What the exercise asks: Since only part of the material below is wanted, output exactly the lines from the one with "effective mass (harmonic" up to and including the one with "Q: What does".

Records for processing:
First-principles data

crystal	case	functional	remark	surface excess stress parallel to the cell edge of length 3.21 Å (positive values indicate tension) [N/m]	surface stress perpendicular to the 3.21 Å cell edge (tensile positive) [N/m]	magnitude of the surface shear stress along the 3.21 Å cell edge [N/m]
free-standing (110) film of 14 cation layers cut from zinc blende (F-43m) ZnO	4.5 x 4.5 x 4.5 Å reference cell for hkl, uncovered surfaces	r²SCAN+rVV10	not checked against measurements	-1.41	-0.01	0.00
We ran r2SCAN on intermetallic MgV2Ga4 (I4/mmm, no. 139) and found that its a is 6.457 angstrom, its cell length c is 5.170 angstrom, its ρ is 6.242 g/cc and its average nearest-neighbor distance ⟨dNN⟩ is 2.636 angstrom.
We ran MACE-MPA-0+D3(BJ) (machine-learned potential) on H2InI3Br2 (P1, no. 1) and found that its atomic volume is 33.7 Å3/atom.
We ran r2SCAN on zinc lead fluoride (ZnPbF6) (R-3, no. 148) (ε_[1-100] = +1%, uniaxial) and found that its lowest Γ-point phonon frequency excluding acoustic modes (imaginary reported as negative) is 117.9 cm⁻¹.
When Cd3HgS3Te (Pc) is calculated with PET-OMat-S (machine-learned potential), the atomic volume is 28.6 Å3/atom.
When Li3Cl2At (Imm2, no. 44) is calculated with rev-vdW-DF2, the K0 is 20 GPa.
We ran r2SCAN on Ba2Sr2P2O (I4/mmm, no. 139) and found that its ΔEf is -1.80 eV/atom.
When CsRbNaAlH6 (F-43m, no. 216) is calculated with PBEsol, the ε∞ (isotropic average) is 3.711, the n∞ (orientational average) is 1.926 and the refractive index difference ne − no is 0.000.
When intermetallic YPb2 (Cmcm, no. 63) is calculated with LDA, the lowest Γ-point phonon frequency excluding acoustic modes (imaginary reported as negative) is 38.60 cm⁻¹.
When intermetallic GaAl5 (P-3m1, no. 164) is calculated with HSE06, the calculated energy band gap is 0.00 eV.
When kesterite Cu2ZnSnSe4 (I-4) is calculated with LDA, the ΔEf is -0.37 eV/atom. Experiment gives Cu2ZnSnSe4 (I-4) a formation enthalpy of -392 kJ/mol (calorimetry of direct synthesis from the elements).
We ran r2SCAN on intermetallic MgLa3Y2 (P4/mmm, no. 123) (remark: doubtful: it relaxed to a cell whose proportions differ from the given one's by over 8%) and found that its K0 is 32 GPa.
We ran LDA on intermetallic HfRhCuAl (F-43m, no. 216) and found that its density of states within about 0.2 eV of the Fermi energy is 0.589 states/eV per atom and its average Fermi velocity is 4.158 10⁵ m/s.
When TiTa2AlC2 (P63/mmc) is calculated with r2SCAN, the electron-phonon resistivity at 300 K is 20.2 micro-ohm cm.
We ran SevenNet-0 (machine-learned potential) on Ta3VWCr (Imm2) and found that its G_Hill is 29.74 GPa, its Hill-averaged Young's modulus is 85.20 GPa, its ω_max(Γ) of the simulation cell is 189.2 cm⁻¹, its energy relative to the composition-weighted average of Ta4WCr and V4WCr in their P4/mmm forms is 49.63 meV/atom, its ν_VRH is 0.432 and its longitudinal wave velocity of the polycrystalline aggregate is 4.180 km/s.
When lithium strontium phosphide (LiSrP) (P-6m2, no. 187) is calculated with SG4 (remark: without LO-TO splitting), the highest Γ-point phonon frequency is 440 cm⁻¹.
We ran r2SCAN on tungsten vanadium carbide (W3VC4) (Amm2, no. 38) and found that its λep is 0.455 and its mean free path of electrons at room temperature is 5.623 nm.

First-principles data

compound & space group & system & theory & work function [eV] \\
\hline
Nb-W compound NbW & #65 & (100) surface, 6.4 Å thick film & GGA-PBEsol & 3.96 \\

Calculated properties

Ga<sub>2</sub>AlInO<sub>6</sub> (space group R3) by PBE → elastic constant C33 286.9 GPa, elastic constant C44 74.12 GPa, Poisson's ratio (Hill average) 0.299, longitudinal speed of sound in a polycrystal 7.061 km/s, transverse speed of sound in a polycrystal 3.779 km/s, elastic Debye temperature 575.3 K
Crystal	System	Method	Remark	Molecular adsorption energy (negative if bound) [eV]
β-Si₃N₄(0001) with 6.0 OH/nm² and 6.0 NH/nm²	bis(ethylcyclopentadienyl)ruthenium adsorbed on a full inhibitor layer of bis(dimethylamino)dimethylsilane (bound by SiMe2(NMe2)2 + H* → SiC4H12N* + C2H7N; 2.0 per nm²), less one molecule per cell,, simulation cell cross-section 1.50 nm²	optB88-vdW//r2SCAN+rVV10	not checked against measurements; the slab has a lower form	-1.42
hydroxylated monoclinic ZrO2(-111), with 4.5 bridging OH per nm², carrying the product of MoCl5 → MoCl4* + Cl*	H2 adsorbed, simulation cell cross-section 1.33 nm²	r2SCAN+rVV10	not checked against measurements; the precursor's own reaction is doubtful; the reference surface relaxed to a lower form	-0.12
a-SiO₂ (4.1 OH/nm²)	tricarbonyl(2,3-dimethylbutadiene)ruthenium adsorbed on a full inhibitor layer of bis(dimethylamino)dimethylsilane (bound by SiMe2(NMe2)2 + H* → SiC4H12N* + C2H7N; 2.1 per nm²), less one molecule per cell,, simulation cell cross-section 1.45 nm²	optB88-vdW//r2SCAN+rVV10	not checked against measurements; one patch of a glass that a learned potential made; the reference layer relaxed to a lower form; the slab has a lower form	-0.91
clean (110) surface of tungsten	(cyclopentadienyl)tris(dimethylamido)hafnium adsorbed on a full inhibitor layer of isopropanol (bound by iPrOH → C3H7O* + ½ H2; 4.0 per nm²), simulation cell cross-section 1.48 nm²	optB88-vdW//r2SCAN+rVV10	not checked against measurements	-0.95
(110) face of silicon in which every outermost atom carries one hydrogen atom	BCl3 adsorbed, simulation cell cross-section 1.25 nm²	r2SCAN+rVV10	not checked against measurements	-0.28
bare Cu(111)	MoCl5 adsorbed on a full inhibitor layer of butanethiol (bound by BuSH → C4H9S* + ½ H2; 6.1 per nm²), less one molecule per cell,, 1.48 nm² cell	optB88-vdW//r2SCAN+rVV10	not checked against measurements; it binds more strongly between the inhibitors; the adsorbed precursor is ionized, so this holds only at about one per cell	-1.65
bare Mo(110)	MoCl5 adsorbed on a full inhibitor layer of p-toluidine (bound by toluidine → C7H8N* + ½ H2; 2.0 per nm²), less one molecule per cell,, 1.54 nm² cell	optB88-vdW//r2SCAN+rVV10	not checked against measurements	-5.16
clean (0001) surface of ruthenium	bis(ethylcyclopentadienyl)ruthenium adsorbed on a full inhibitor layer of C6H6 (bound by C6H6 → C6H6*; 2.5 per nm²), less one molecule per cell,, simulation cell cross-section 1.57 nm²	optB88-vdW//r2SCAN+rVV10	not checked against measurements	-1.02
a-Al₂O₃ (7.2 OH/nm²)	BCl3 adsorbed, simulation cell cross-section 1.11 nm²	r2SCAN+rVV10	not checked against measurements; includes a surface proton's move; one patch of a glass that a learned potential made; the slab has a lower form	-1.87
pristine (100) surface of TiN	tetrakis(dimethylamido)hafnium adsorbed on a full inhibitor layer of aniline (bound by aniline → C6H6N* + ½ H2; 4.5 per nm²), less one molecule per cell,, simulation cell cross-section 1.78 nm²	optB88-vdW//r2SCAN+rVV10	not checked against measurements	-0.90
amorphous HfO2 with 6.7 OH per nm²	p-toluidine adsorbed, 1.19 nm² cell	rev-vdW-DF2//r2SCAN+rVV10	not checked against measurements; one patch of a glass that a learned potential made	-1.30
a-TiO₂ (4.1 OH/nm²)	tricarbonyl(trimethylenemethane)ruthenium adsorbed on a full inhibitor layer of (dimethylamino)trimethylsilane (bound by SiMe3(NMe2) + H* → SiC3H9* + C2H7N; 3.4 per nm²), less one molecule per cell,, simulation cell cross-section 1.46 nm²	r2SCAN+rVV10	not checked against measurements; one patch of a glass that a learned potential made	-0.61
DFT results

compound	symmetry	system	functional	remark	result	experimental value
In$_{2}$BAsSb$_{2}$	Pm, no. 6	-	PET-MAD-S 1.6 (machine-learned potential)	-	Debye temperature (elastic) 240.4 K	-
B2 HfCo	Pm$\bar{3}$m, no. 221	-	DFT-LDA	not the ground state; doubtful	magnetic moment per atom 0.0 μ_B/atom	-
rock-salt NaBr	Fm$\bar{3}$m, no. 225	at 6 gigapascals	DFT (PBE)	-	hole effective mass (harmonic mean over directions) 0.829 m_0	-
Na$_{2}$CoGeO$_{4}$	Pmn2$_{1}$, no. 31	moments aligned ferromagnetically	HSE06 hybrid DFT	-	highest spin moment of any atom 2.673 μ_B	Na2CoGeO4 (phase not stated): ordered moment 3 μB (for Co, 1.2 K)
Computed values

Q: What does GGA-PBE give for In4GaPSb4 [Cm] ((010)-plane biaxial strain: +1%)?
A: The length of lattice vector a is 15.19 Å, the unit-cell parameter b is 4.512 Å, the length of lattice vector c is 11.21 Å, the ρ_calc is 5.216 g/cm3, the average distance from each atom to its closest neighbor is 2.701 Å and the smallest first-neighbour distance of antimony is 2.702 Å.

Exercise result:
rock-salt NaBr	Fm$\bar{3}$m, no. 225	at 6 gigapascals	DFT (PBE)	-	hole effective mass (harmonic mean over directions) 0.829 m_0	-
Na$_{2}$CoGeO$_{4}$	Pmn2$_{1}$, no. 31	moments aligned ferromagnetically	HSE06 hybrid DFT	-	highest spin moment of any atom 2.673 μ_B	Na2CoGeO4 (phase not stated): ordered moment 3 μB (for Co, 1.2 K)
Computed values

Q: What does GGA-PBE give for In4GaPSb4 [Cm] ((010)-plane biaxial strain: +1%)?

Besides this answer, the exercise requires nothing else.